● How to complete this task: Search the entries below for "PBEsol", and copy each line where it appears.

========================================

{"compound": "Sn3Ge2SiN8", "space_group": "R3m", "method": "PBEsol", "bulk modulus [GPa]": 211}
{"compound": "monoclinic As4O2S2TeSe", "space_group": "Cm, no. 8", "method": "DD-r²SCANH", "calculated band gap [eV]": 1.43}
{"compound": "tetragonal ZnSc2GeN4", "space_group": "I-4, no. 82", "method": "PET-MAD-S 1.6 (machine-learned potential)", "lowest optical phonon at the zone centre (negative if imaginary) [cm⁻¹]": 183.9}
{"compound": "trigonal Ga5AlN2P4", "space_group": "P3m1, no. 156", "system": "-0.8% equibiaxial strain in (11-20)", "method": "HSEsol", "calculated smallest direct gap [eV]": 0.204}
{"compound": "KNaS", "space_group": "P4/nmm", "method": "HSE06", "lowest optical phonon at the zone centre (negative if imaginary) [cm⁻¹]": 85.46}
{"compound": "CaPtBN", "space_group": "P4/nmm", "method": "r2SCAN", "density of states within about 0.2 eV of the Fermi level [states/eV per atom]": 0.130, "shear modulus (Hill average) [GPa]": 73.43, "Young's modulus (Hill average) [GPa]": 189.5, "elastic constant C11 [GPa]": 216.9, "elastic constant C12 [GPa]": 124.2, "elastic constant C13 [GPa]": 101.1}
{"compound": "Cd7Se3Te4", "space_group": "R3m", "system": "on the lattice of Hg7Se3Te4", "method": "r2SCAN", "mean distance to the nearest neighbour [Å]": 2.741, "mean distance from the Cd site to its 4 nearest neighbours [Å]": 2.778}
{"compound": "rhombohedral Ca2PdPt3", "space_group": "R-3m, no. 166", "method": "r2SCAN", "density of states within about 0.4 eV of the Fermi level [states/eV per atom]": 0.540, "shear modulus (Hill average) [GPa]": 56.97, "Young's modulus (Hill average) [GPa]": 150.1, "highest zone-centre vibration of the computed cell [cm⁻¹]": 237.6, "Poisson's ratio (Hill average)": 0.317, "longitudinal speed of sound in a polycrystal [km/s]": 4.312}
{"compound": "Zr2Se", "space_group": "P63/mmc", "system": "+0.5% biaxial strain in the (11-20) plane", "method": "LDA", "volume [Å³ per atom]": 20.9, "experiment": "unstrained Zr2Se (Pnnm): volume 19.91 Å³/atom (diffraction)"}
{"compound": "trigonal ordered HfS1.25Te0.75", "space_group": "P3m1, no. 156", "method": "LDA", "volume [Å³ per atom]": 23.6}
{"compound": "Sb2Se3S", "space_group": "Cm", "method": "r²SCAN+D3(BJ)", "density [g/cm³]": 5.174, "mean distance to the nearest neighbour [Å]": 2.465, "lattice constant a [Å]": 11.08, "lattice constant b [Å]": 3.997, "lattice constant c [Å]": 7.887, "β of the conventional cell [°]": 109.7}
{"compound": "Cs2MnF2Cl4", "space_group": "I4/mmm", "method": "r²SCAN+rVV10", "magnetic moment [μB per atom]": 0.33}
{"compound": "tetragonal Zr2MoCu", "space_group": "P4/mmm, no. 123", "system": "using the Zr2MoAu cell parameters", "method": "r2SCAN", "lowest optical phonon at the zone centre (negative if imaginary) [cm⁻¹]": 87.75}
{"compound": "hexagonal SrAlGa4", "space_group": "P6/mmm, no. 191", "method": "HSE06", "remark": "without LO-TO splitting", "highest zone-center phonon [cm⁻¹]": 195}
{"compound": "LiVTe2", "space_group": "P63/mmc", "system": "+2% biaxial strain in the (0001) plane", "method": "r2SCAN", "energy relative to the unstrained cell [meV/atom]": 6.271, "mean in-plane stress, positive in tension [GPa]": 2.265}
{"compound": "cubic Ag3Cd", "space_group": "Pm-3m, no. 221", "method": "r2SCAN", "density of states within about 0.2 eV of the Fermi level [states/eV per atom]": 0.261, "mean Fermi velocity [10⁵ m/s]": 13.38}
{"compound": "tetragonal Zr2Pt2GaSb", "space_group": "I-42d, no. 122", "system": "+2.4% uniaxial deformation along [110]", "method": "GLLB-SC", "calculated smallest direct gap [eV]": 1.200}
{"compound": "Cd2Y", "space_group": "Fd-3m", "method": "MS2", "volume [Å³ per atom]": 23.5, "experiment": "Cd2Y (P-3m1): volume 24.09 Å³/atom (diffraction)"}
{"compound": "tetragonal VWTaO6", "space_group": "P4_2nm, no. 102", "method": "r2SCAN", "remark": "not the ground state", "formation energy [eV per atom]": -2.58}
{"compound": "tetragonal NaCd2AlS4", "space_group": "I-42m, no. 121", "method": "PET-OMat-S+D3(BJ) (machine-learned potential)", "remark": "without LO-TO splitting", "highest zone-center phonon [cm⁻¹]": 447}
{"compound": "RbNa2H3", "space_group": "Immm", "method": "mBEEF", "hole mass (harmonic mean over directions) [m_e]": 1.803}
{"compound": "trigonal Al3BN2P2", "space_group": "P3m1, no. 156", "method": "PBEsol", "lowest optical phonon at the zone centre (negative if imaginary) [cm⁻¹]": 86.54}
{"compound": "monoclinic Sn2Ge2SSe3", "space_group": "Pm, no. 6", "system": "+3% biaxial strain in (001), no Poisson relaxation", "method": "HSE06", "calculated band gap [eV]": 1.49}
{"compound": "rhombohedral ordered Cd0.25Hg0.75Te", "space_group": "R3m, no. 160", "system": "0.5 GPa", "method": "PET-MAD-S 1.6 (machine-learned potential)", "remark": "without LO-TO splitting", "highest zone-center phonon [cm⁻¹]": 149}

========================================

● Answer below:
{"compound": "Sn3Ge2SiN8", "space_group": "R3m", "method": "PBEsol", "bulk modulus [GPa]": 211}
{"compound": "trigonal Al3BN2P2", "space_group": "P3m1, no. 156", "method": "PBEsol", "lowest optical phonon at the zone centre (negative if imaginary) [cm⁻¹]": 86.54}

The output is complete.